Written by: Niall Browne, Special to CC2K
Limitless sees Bradley Cooper continue his climb up the A-list ladder. This adaptation of Alan Glynn’s novel The Dark Fields is the first film which Cooper has top lined (he is also an Executive Producer) and he does a commendable job, illustrating that he may have what it takes to be a successful leading man.
Cooper plays Eddie Morra, a blocked writer whose life has hit rock bottom. Eddie owes his publisher a novel, his girlfriend Lindy (Abbie Cornish) has just left him, so Eddie’s future isn’t looking too good, and he doesn’t seem to care. However, a chance meeting with his ex-brother-in-law Vernon (Johnny Whitworth – coming across like the bizarre love child of Christian Slater and Jim Carrey) lets him know there’s a way of improving his life by using 100% of his brain (as opposed to the 20% that humans normally use). How can he do this? A new drug called NZT-48. The experimental drug makes your mind smarter and clearer, there’s just one downside – it’s highly addictive. Eddie Cranks out his novel in days; learns multiple languages and plays the stock exchange, all which change his financial fortunes. Though, when Eddie discovers Vernon’s dead body and makes off with his stash of NZT, he’s soon being chased by others who also want the drug.

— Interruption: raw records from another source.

DFT (r2SCAN) run on VN (space group P-6m2) finished: heat of formation = -1.35 eV per atom [experiment: VN (Fm-3m): formation enthalpy -217.2 kJ/mol (298 K)]
r²SCAN+rVV10 on rescaled r²SCAN geometries run on Ta2N (space group P-31m) finished: heat of formation = -1.06 eV per atom [experiment: formation enthalpy -270.7 kJ/mol (298.15 K, combustion bomb calorimetry)]
rev-vdW-DF2 run on Pd2N (space group #58) (remark: not checked against measurements; counts from a falsely ferromagnetic state of an element; has imaginary modes) finished: heat of formation = 0.58 eV per atom
rev-vdW-DF2 run on delta-Ni2Al3 (space group #164) finished: heat of formation = -0.63 eV per atom [experiment: formation enthalpy -282.42 kJ/mol (298 K)]
optB86b-vdW on r²SCAN geometries run on ZrB2 (space group #191) finished: heat of formation = -1.05 eV per atom [experiment: formation enthalpy -322.6 kJ/mol (single crystal, 298.15 K, recommended value)]
rev-vdW-DF2 run on ZrBr4 (space group #13) (remark: not checked against measurements; has imaginary modes) finished: heat of formation (from solid Zr and Br₂ gas) = -1.66 eV per atom
RPBE//rev-vdW-DF2 run on Sc4C3 (space group #220) (remark: not checked against measurements) finished: heat of formation = -0.47 eV per atom
rev-vdW-DF2 run on PdF3 (space group R-3c) (remark: not checked against measurements; counts from a falsely ferromagnetic state of an element; open d shells are described poorly without a U) finished: heat of formation = -1.31 eV per atom [experiment: PdF3 (R-3): formation enthalpy -482 kJ/mol]
optB88-vdW//rev-vdW-DF2 run on Pt3Al (space group #127) finished: heat of formation = -0.70 eV per atom [experiment: formation enthalpy -0.7255 eV/atom (quoted from the de Boer 1988 and Pretorius 1991 compilations)]
RPBE//rev-vdW-DF2 run on Pt2B (space group P63/mmc) (remark: not checked against measurements) finished: heat of formation = -0.19 eV per atom
r²SCAN+rVV10//rev-vdW-DF2 run on Hf7P4 (space group #12) (remark: not checked against measurements) finished: heat of formation (from solid Hf and black phosphorus) = -1.19 eV per atom
r²SCAN+rVV10//rev-vdW-DF2 run on D023 ZrAl3 (space group I4/mmm) finished: heat of formation = -0.54 eV per atom [experiment: formation enthalpy -196 kJ/mol (Knudsen effusion)]
RPBE//rev-vdW-DF2 run on β-Nb2N (space group #162) (remark: not checked against measurements) finished: heat of formation = -0.81 eV per atom [experiment: formation enthalpy -255.6 kJ/mol (298.15 K, combustion bomb calorimetry)]
rev-vdW-DF2 run on hexagonal VB2 (remark: not checked against measurements) finished: heat of formation = -0.75 eV per atom [experiment: formation enthalpy -0.704 eV/atom (298 K)]
RPBE//rev-vdW-DF2 run on MnP-type CoP (remark: not checked against measurements) finished: heat of formation (from solid Co and black phosphorus) = -0.55 eV per atom
RPBE on r²SCAN geometries run on TiC (space group #225) finished: heat of formation (against diamond) = -0.88 eV per atom
optB86b-vdW on r²SCAN geometries run on Ti2CN (space group #141), chemically ordered alloy finished: heat of formation (against diamond) = -1.49 eV per atom
optB88-vdW//rev-vdW-DF2 run on epsilon-ZrH2 (space group #139) (remark: not checked against measurements) finished: heat of formation = -0.61 eV per atom [experiment: formation enthalpy -169 kJ/mol, or -0.5839 eV/atom (single crystal, 298 K)]
RPBE//rev-vdW-DF2 run on skutterudite IrP3 (space group Im-3) (remark: not checked against measurements) finished: heat of formation (from solid Ir and black phosphorus) = -0.67 eV per atom
optB88-vdW//rev-vdW-DF2 run on Nb3Si2 (space group #127) finished: heat of formation = -0.56 eV per atom
r²SCAN+rVV10//rev-vdW-DF2 in VASP run on C40 NbSi2 finished: heat of formation = -0.56 eV per atom [experiment: formation enthalpy -161.1 kJ/mol (powder, 298 K, direct synthesis calorimetry)]
rev-vdW-DF2 run on cubic ZrC (remark: not checked against measurements) finished: heat of formation = -0.95 eV per atom [experiment: formation enthalpy -47 kcal/mol (single crystal, 298.15 K)]
r²SCAN+rVV10//rev-vdW-DF2 run on alpha-quartz SiO2 (space group P3221) (remark: not checked against measurements) finished: heat of formation = -3.05 eV per atom [experiment: formation enthalpy -910.7 kJ/mol (low quartz (α), 298 K)]
rev-vdW-DF2 run on NbO (space group #221) (remark: not checked against measurements; has imaginary modes) finished: heat of formation = -2.16 eV per atom [experiment: formation enthalpy -405.8 kJ/mol (298 K)]
r²SCAN+rVV10//rev-vdW-DF2 run on Nb2B3 (space group #63) (remark: not checked against measurements) finished: heat of formation = -0.83 eV per atom
RPBE//rev-vdW-DF2 run on γ-Cu9Al4 finished: heat of formation = -0.21 eV per atom [experiment: formation enthalpy -294 kJ/mol (298 K)]
r²SCAN+rVV10 on rescaled r²SCAN geometries run on V2N (space group #162) finished: heat of formation = -1.13 eV per atom [experiment: formation enthalpy -264.5 kJ/mol (298 K)]
RPBE on r²SCAN geometries run on CoSi2 (space group #225) finished: heat of formation = -0.41 eV per atom [experiment: formation enthalpy -102.9 kJ/mol]
optB88-vdW//rev-vdW-DF2 run on Rh5Si3 (space group Pbam) finished: heat of formation = -0.66 eV per atom
optB88-vdW//rev-vdW-DF2 run on NbP2 (space group #12) (remark: not checked against measurements) finished: heat of formation (from solid Nb and black phosphorus) = -0.71 eV per atom
optB88-vdW//rev-vdW-DF2 run on AlB2-type TiB2 (space group P6/mmm) (remark: not checked against measurements) finished: heat of formation = -1.06 eV per atom [experiment: formation enthalpy -293.3 kJ/mol]
rev-vdW-DF2 run on cubic RuO4 (remark: not checked against measurements) finished: heat of formation = -0.75 eV per atom [experiment: RuO4 (phase not stated): formation enthalpy -239.3 kJ/mol, or -0.496 eV/atom]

Eddie’s change in fortune leads him to Robert De Niro’s Carl Van Loon, a powerful business man who is fascinated by Eddie’s rapid ascent through Wall Street. He has it made; Lindy returns to his arms, he buys a luxury apartment and becomes a famous face on the New York high society circuit, but this new life teeters on the brink of collapse when Eddie becomes implicated in a murder and discovers that prolonged exposure to the drug will kill him. Has Eddie reached his limit?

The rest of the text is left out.